Added option to use standard idf term for TfidfTransformer and TfidfVectorizer #14748

mitchelldehaven · 2019-08-24T14:08:06Z

The TfidfTransformer and TfidfVectorizer use an idf that is not the standard textbook definition. I added a parameter to both as an option to use the standard definition, while leaving the previously defined idf term as the default. I created some test cases to make sure it works but I didn't include them in tests/test_text.py. Should I include them there?

…r, fixed

amueller · 2019-08-24T16:03:31Z

I'm +.5 on this given how much conversation this has sparked in the the past

mitchelldehaven · 2019-08-24T16:11:53Z

I'm +.5 on this given how much conversation this has sparked in the the past

Has there been issues with having the standard idf definition added in the past? Or was the issue that the option wasn't there?

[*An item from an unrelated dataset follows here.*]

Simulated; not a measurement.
{"formula": "K2Tl3InBr6", "space_group": "C2/m", "property": "Bader charges", "method": {"name": "r²SCAN+rVV10, with Bader's analysis of the density", "program": "our DFT code", "known_error": "In our tests on over 100 crystals, our DFT code's and VASP's mean charges of an element differed by 0.01 e in the median, and by about 0.3 e at most, in perchlorates, where our DFT code's match a calculation with all the electrons."}, "notes": ["A Bader charge is not an oxidation state: in a salt it's usually smaller, and in an alloy it also counts how the atoms share the space.", "Our own script averages the atoms' charges, and gives any maximum of the density on a bond between two like atoms of a non-metal or metalloid to those atoms.", "The values leave out spin–orbit coupling.", "The remaining notes are on the crystal's structure and ground state.", "Without spin–orbit coupling, the gap in r²SCAN+rVV10 of a halide of Tl or Pb is typically about 10% too narrow.", "With spin–orbit coupling a gap in r²SCAN+rVV10 is usually too narrow, so it needn't be nearer the real one than the gap without."], "values": {"mean_charges_e": {"K": 0.84, "Tl": 0.67, "In": 0.72, "Br": -0.73}, "mean_basin_volumes_Å3": {"K": 21.7, "Tl": 33.2, "In": 31.8, "Br": 41.9}}, "structure": {"cell": {"a": 20.283, "b": 4.631, "c": 9.337, "beta": 103.44}, "sites": [["K", "4i", 0.3331, 0, 0.1658], ["Tl", "2a", 0, 0, 0], ["Tl", "4i", 0.3339, 0, 0.6663], ["In", "2c", 0, 0, 0.5], ["Br", "4i", 0.167, 0, 0.5897], ["Br", "4i", 0.1682, 0, 0.0806], ["Br", "4i", 0.4971, 0, 0.2504]], "relaxed_in": "r²SCAN+rVV10", "starting_structure": "a calculated one from the Alexandria database"}, "ground_state": {"method": "r²SCAN+rVV10", "program": "our DFT code", "energy_above_hull_meV_per_atom": 31, "magnetic_order": "none"}, "run_times": {"this_property": ["Our DFT code, r²SCAN+rVV10 single point with Bader charges (12 atoms, 96 k-points): 21 s on 16 vCPUs (AMD EPYC)."]}}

amueller · 2019-08-24T16:15:30Z

no there were many complaints that we don't implement the standard, after which we changed the docs to be very explicit about it.

mitchelldehaven · 2019-08-24T16:26:30Z

I see. I was just working with the TfidfVectorizer and our test cases weren't behaving as expected. Then looking at the TfidfTransformer I found the explicit description of the idf term. The work around is to do the CounterVectorizer, then TfiidfTransformer and use (_idf - 1) on the transformed data. I figured having the option to use the standard idf instead of the work around would be a better solution.

mitchelldehaven · 2019-09-10T17:38:41Z

@amueller I am a bit unfamiliar with how all of this works, should I close the PR due to inactivity?

rth · 2019-09-10T17:49:40Z

I also have mixed feeling about this. One one side it would be great to have the standard IDF weighting as an option, on the other I think that TfidfVectorizer already has way too many options, and adding one more is not helping.

Overall I might be +1 to only add it to TfidfTransformer.

the effect of adding "1" to the idf term in the
equation above results in terms with zero idf, i.e., terms that occur in
all documents in a training set, will not be entirely ignored.

Note that this is not the only effect. Adding that +1 generally reduces the difference between frequent and less frequent terms. For instance in the standard formulation a term with df=0.6 will have 2x higher weight than one with df=0.8, while if we add that +1, the difference is only of about 20%.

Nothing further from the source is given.